The last few months have been a non stop whirlwind of traveling and speaking. I’ve been very fortunate to have spoken at Strata New York, give a couple sessions at the Cassandra Summit, and even had a few minutes on stage for the Cassandra Summit keynote (I’m at minute 22 with Luke Tillman). When I have time, I end up hacking on random projects. For example, a couple months ago I was working on a recommendation engine for KillrVideo. I also end up playing with bleeding edge builds of Cassandra and Spark.
The downside to all this hacking is I tend to move between my projects very frequently. It’s time for a new long term project based on a past passion.
I’d like to introduce my newest project, KillrAnswers. KillrAnswers is a microservice written primarily in Rust, using DataStax Enterprise for Storage and Search.
If you’ve been programming for a while you’ve probably seen one of the StackOverflow sites. The format is simple at first glance - people ask questions, other people answer. Almost 10 years ago I worked on Answerbag.com, another Q&A site not specific to programmers. It turns out there’s plenty of complexity in Q&A, such as leaderboards, managing nested categories, and calculating various statistics. This project is my attempt to create a highly scalable, easy to deploy Q&A system that can be added to any application.
As I mentioned above, KillrAnswers is written as a microservice primarily in Rust. I’ll be using Python for the admin dashboards. For analytics, streaming, and machine learning I’ll be using PySpark. Graphs and visualizations will be rendered using Pandas, Matplotlib and Seaborn. I’ll likely use Bottle to serve the dashboard.

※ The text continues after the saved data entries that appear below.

Computed values

When the reaction Cl(g) → Cl(surface) on Ag(100) slab, initially bare, with Cl surface coverage of 6.0 atoms per square nanometre (1.33 nm² surface cell) is calculated with RPBE//r2SCAN+rVV10 (remark: r2SCAN+rVV10 missed its lab check), the mean energy of reaction for building up this coverage from zero is -2.62 eV.
We ran HSE06//r2SCAN+rVV10 on the reaction HCl(g) → HCl(surface, split or whole) on reorganized amorphous SiO$_{2}$ surface with OH termination after HCl adsorption to a coverage of 2.8 nm⁻² (1.45 nm² surface cell) (remark: not checked against measurements; a rebuilt layer, which a real surface needn't reach; one patch of a glass that a learned potential made) and found that its mean energy of reaction for building up this coverage from zero is -0.38 eV and its average reaction energy from 1.4 per nm² to this coverage is -0.27 eV.
We ran r2SCAN+rVV10 on the reaction N(g) → N(surface) on Mo(110) slab, initially bare, with N surface coverage of 10.7 atoms per square nanometre (0.84 nm² surface cell) (remark: this method missed its lab check; a rebuilt layer, which a real surface needn't reach) and found that its mean energy of reaction for building up this coverage from zero is -6.42 eV.
When the reaction N(surface) + 3 HCl(g) → 3 Cl(surface) + NH3(g) on reconstructed clean β-Si$_{3}$N$_{4}$(0001) surface after replacement of 0.7 N atoms per nm² with 3 Cl each (1.50 nm² surface cell) is calculated with RPBE//r2SCAN+rVV10 (remark: not checked against measurements; a rebuilt layer, which a real surface needn't reach; its edge-sharing tetrahedra may be unusually reactive), the mean energy of reaction for building up this coverage from zero is -5.28 eV.
We ran r2SCAN+rVV10 on the reaction H(g) → H(surface) on Ru(0001) slab, initially bare, with H surface coverage of 11.9 atoms per square nanometre (0.76 nm² surface cell) (remark: this method missed its lab check) and found that its mean energy of reaction for building up this coverage from zero is -3.01 eV.
When the reaction NH3(g) → N(surface) + 3/2 H2(g) on RuAl(110) surface carrying 16.0 adsorbed nitrogen atoms per nm², with no adsorbates beforehand (1.00 nm² surface cell) is calculated with r2SCAN+rVV10 (remark: this method missed its lab check; a rebuilt layer, which a real surface needn't reach; r2SCAN+rVV10's magnetism here may be an artefact), the mean energy of reaction for building up this coverage from zero is 0.46 eV.
We ran r2SCAN+rVV10 on the reaction O(surface) + H2S(g) → S(surface) + H2O(g) on initially bare wurtzite ZnO(10$\bar{1}$0) in which 6.0 O per nm² have been substituted by S (1.34 nm² surface cell) (remark: not checked against measurements) and found that its mean energy of reaction for building up this coverage from zero is -0.96 eV and its average reaction energy from 4.5 per nm² to this coverage is -0.69 eV.
We ran RPBE//r2SCAN+rVV10 on the reaction HCl(g) → Cl(surface) + 1/2 H2(g) on Cu(110) slab, initially bare, with Cl surface coverage of 2.8 atoms per square nanometre (0.72 nm² surface cell) (remark: r2SCAN+rVV10 missed its lab check) and found that its mean energy of reaction for building up this coverage from zero is -0.93 eV.
When the reaction O(surface) + 2 HF(g) → 2 F(surface) + H2O(g) on initially bare bixbyite In2O3(111), after replacing 6.8 O per nm² by 2 F each (1.78 nm² cell) is calculated with HSE06//r2SCAN+rVV10 (remark: not checked against measurements; a rebuilt layer, which a real surface needn't reach), the mean energy of reaction for building up this coverage from zero is -1.37 eV and the average reaction energy from 5.1 per nm² to this coverage is -1.22 eV.
We ran rev-vdW-DF2//r2SCAN+rVV10 on the reaction O(surface) + 2 HF(g) → 2 F(surface) + H2O(g) on fluorinated (110) face of rutile-phase SnO$_{2}$ carrying 4.7 terminal and 4.7 bridging fluorine atoms per square nanometer, after exchange of 3.1 oxygen atoms per square nanometer for 2 F apiece (1.29 nm² surface cell) (remark: not checked against measurements; a rebuilt layer, which a real surface needn't reach; sensitive to the slab's thickness) and found that its mean energy of reaction for building up this coverage from zero is -0.27 eV and its average reaction energy from 2.3 per nm² to this coverage is -0.64 eV.
When the reaction HBr(g) → Br(surface) + 1/2 H2(g) on Al(110) slab, initially bare, with Br surface coverage of 1.1 atoms per square nanometre (0.90 nm² surface cell) is calculated with RPBE//r2SCAN+rVV10 (remark: r2SCAN+rVV10 missed its lab check), the mean energy of reaction for building up this coverage from zero is -1.32 eV.
When the reaction O(surface) + 2 HF(g) → 2 F(surface) + H2O(g) on initially bare monoclinic ZrO$_{2}$ ($\bar{1}$11) surface after exchanging 10.5 O nm⁻² for 2 F apiece (1.33 nm² surface cell) is calculated with rev-vdW-DF2//r2SCAN+rVV10 (remark: not checked against measurements; a rebuilt layer, which a real surface needn't reach), the mean energy of reaction for building up this coverage from zero is -1.46 eV and the average reaction energy from 6.8 per nm² to this coverage is -1.11 eV.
reaction CN* → C* + N* on Mo/N-terminated β-Mo2N(001)
functional: optB88-vdW//rev-vdW-DF2
remark: the same calculation in rev-vdW-DF2 missed its lab check; a lower path, on which other bonds change too, may exist
activation barrier from the adsorbed reactant: 1.92 eV

reaction TiCpCl* → TiCl* + (Cp)* on Al-terminated γ-TiAl(110)
functional: r2SCAN+rVV10//rev-vdW-DF2
remark: the same calculation in rev-vdW-DF2 missed its lab check; the energy of spin polarization is rev-vdW-DF2's; the saddle has no imaginary mode on a rigid slab; the slab's lower magnetic state isn't used
activation barrier from the adsorbed reactant: 1.94 eV

reaction Ru(cymene)(chd)* → Ru(cyclo[CH2CHCHCHCHCH])(cymene)* + H* on Ru(10-15), chd: 1,3-cyclohexadiene, cymene: p-cymene
functional: RPBE//rev-vdW-DF2
activation barrier from the adsorbed reactant: 0.20 eV
energy of the transition state relative to the gas-phase reactant: -1.85 eV

CH₄* → CH₃* + H* on Ir(111)
functional: optB88-vdW//rev-vdW-DF2
remark: the same calculation in rev-vdW-DF2 missed its lab check
activation barrier from the adsorbed reactant: 0.69 eV
energy of the transition state relative to the gas-phase reactant: 0.51 eV

CH₃CHOH* → CH₃CHO* + H* on Mo(110)
functional: optB88-vdW//rev-vdW-DF2
remark: the same calculation in rev-vdW-DF2 missed its lab check
activation barrier from the adsorbed reactant: 0.64 eV

reaction Rh(EtCp)(chd)* → Rh(chd)* + (EtCp)* on Rh(111), chd: 1,3-cyclohexadiene
functional: optB88-vdW//rev-vdW-DF2
remark: the same calculation in rev-vdW-DF2 missed its lab check; the path may rise further; only an estimate, as no saddle converged
activation barrier from the adsorbed reactant: 0.36 eV
energy of the transition state relative to the gas-phase reactant: -1.15 eV

SiHBr₂* → SiHBr* + Br* on the Si-terminated Mo₃Si(110) surface
functional: r2SCAN+rVV10//rev-vdW-DF2
remark: the same calculation in rev-vdW-DF2 missed its lab check
activation barrier from the adsorbed reactant: 0.09 eV

elementary step cyclo[CH(SiH)CHCHCHCH]_ads → Cp_ads + SiH_ads at the silicon-terminated NbSi₂(101̄2) surface
functional: r2SCAN+rVV10//rev-vdW-DF2
remark: the same calculation in rev-vdW-DF2 missed its lab check
activation barrier from the adsorbed reactant: 0.50 eV

the reaction AlH2(N(CH3)3)* → AlH(N(CH3)3)* + H* on Al-terminated RuAl(100)
functional: RPBE//rev-vdW-DF2
activation barrier from the adsorbed reactant: 0.88 eV

the reaction Al(N(CH3)2)3* → Al(N(CH3)2)2* + N(CH3)2* on Al/Co-terminated CoAl(110)
functional: RPBE//rev-vdW-DF2
remark: the program warned about an electronic state; the barrier may be far too high, as the path may not begin at the reactant's lowest pose
activation barrier from the adsorbed reactant: 0.65 eV
energy of the transition state relative to the gas-phase reactant: -0.03 eV

the reaction iPr-amd* → CH3CH(CH2)NC(CH3)NCH(CH3)CH3* + H* on Al/Ni-terminated NiAl(110), iPr-amd: N,N'-diisopropylacetamidinate
functional: rev-vdW-DF2
remark: this method missed its lab check
activation barrier from the adsorbed reactant: 1.20 eV

the reaction HCN* → CH* + N* on Al-terminated Al3Ta(110)
functional: RPBE//rev-vdW-DF2
activation barrier from the adsorbed reactant: 0.65 eV
energy of the transition state relative to the gas-phase reactant: 0.07 eV

cleavage of CH₂C(CH₂)NC(CH₂)N* into CH₂C(CH₂)N* and CH₂CN* on δ-Ni₂Si(100) terminated by Ni (axis convention b < a < c)
functional: rev-vdW-DF2
remark: this method missed its lab check
activation barrier from the adsorbed reactant: 1.05 eV

dissociation of adsorbed SiH₂I₂ into adsorbed SiHI₂ and adsorbed H on the Si-terminated (021) surface of C49-TiSi₂ (indexed with a < c < b)
functional: rev-vdW-DF2
remark: this method missed its lab check; it probably has a faster way to split; the saddle is mainly another motion than the bond's breaking; further bonds break past the saddle
activation barrier from the adsorbed reactant: 0.16 eV
energy of the transition state relative to the gas-phase reactant: -0.34 eV

decomposition of adsorbed SiH₂OCH(CH₂N(CH₃)₂)(CH₃) to adsorbed SiHOCH(CH₂N(CH₃)₂)(CH₃) and adsorbed H over Ni(111)
functional: rev-vdW-DF2
remark: this method missed its lab check
activation barrier from the adsorbed reactant: 0.03 eV

reaction SiCH3* → CH3* + Si* on Si-terminated PtSi(011) (axes b < a < c)
functional: RPBE//rev-vdW-DF2
activation barrier from the adsorbed reactant: 1.46 eV

reaction SiCl2N(C(CH3)(NCH3))(CH3)* → Me-amd* + SiCl2* on Ni/Si-terminated NiSi(010) (axes b < a < c), Me-amd: N,N'-dimethylacetamidinate
functional: RPBE//rev-vdW-DF2
activation barrier from the adsorbed reactant: 0.33 eV

cyclo[C(CCH₃)CCHCHCH](a) → cyclo[C(CCH₂)CCHCHCH](a) + H(a) step on a NiSi₂(111) slab with Si termination
functional: optB88-vdW//rev-vdW-DF2
remark: the same calculation in rev-vdW-DF2 missed its lab check
activation barrier from the adsorbed reactant: 1.21 eV

reaction Ti(N(CH3)2)3(Cp)* → Ti(cyclo[CCHCHCHCH])(N(CH3)2)3* + H* on N/Ti-terminated TiN(100)
functional: rev-vdW-DF2
remark: this method missed its lab check
activation barrier from the adsorbed reactant: 0.76 eV
energy of the transition state relative to the gas-phase reactant: -0.12 eV

CH₃NH(a) → CH₂NH(a) + H(a) on RhAl(110)-Al/Rh
functional: r2SCAN+rVV10//rev-vdW-DF2
remark: the same calculation in rev-vdW-DF2 missed its lab check
activation barrier from the adsorbed reactant: 0.75 eV

dissociation of adsorbed Rh(CH₂CHCH₂) into adsorbed Rh(CH₂CHCH) and an adsorbed H atom on Si-terminated MnP-type RhSi(011) (axes b < a < c)
functional: optB88-vdW//rev-vdW-DF2
remark: the same calculation in rev-vdW-DF2 missed its lab check; the barrier may be too low, as DFT didn't follow the whole path
activation barrier from the adsorbed reactant: 1.22 eV

the reaction Al(N(CH3)2)3I* → Al(N(CH3)2)2I* + N(CH3)2* on Al-terminated Al3Ti(110)
functional: r2SCAN+rVV10//rev-vdW-DF2
remark: the same calculation in rev-vdW-DF2 missed its lab check
activation barrier from the adsorbed reactant: 0.45 eV

SiCl₃N(CH₃)₂* → SiCl₂N(CH₃)₂* + Cl* on the Si-terminated CoSi₂(111) surface
functional: RPBE//rev-vdW-DF2
remark: the reactant is unbound in this method, so this means little
activation barrier from the adsorbed reactant: 1.32 eV

H atom transfer from adsorbed AlH₃Cl to the Al-terminated θ-CuAl₂(001) surface, leaving AlH₂Cl*
functional: optB88-vdW//rev-vdW-DF2
remark: the same calculation in rev-vdW-DF2 missed its lab check
activation barrier from the adsorbed reactant: 0.51 eV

I’ve chosen Rust because it’s a great mix of safety and performance. I currently develop against nightlies which have been remarkably stable.
Instead of REST calls built on a web server, I’ve opted to use Capn Proto. The rust RPC library is on GitHub. I’m going down this route because it makes a lot more sense to have typed remote calls rather than something like REST + JSON which is typically managed through trial and error. Capn proto lets me specify a schema and interface, and easily generate client libraries in different languages.
For storage, I’m using DataStax Enterprise 4.8, which is based on Cassandra 2.1. The goal is to be able to handle potentially millions of requests per second across multiple data centers. I’ll be utilizing the search integration for question, answer, and category search, as well as question similarity search using term vectors.
I’ll be following up each of these individual topics with dedicated in depth blog posts as the project grows and starts to take shape.
KillrAnswers is open source and available on GitHub. There’s currently not much there, but in the weeks to come I’m expecting to get quite a bit added. Enjoy!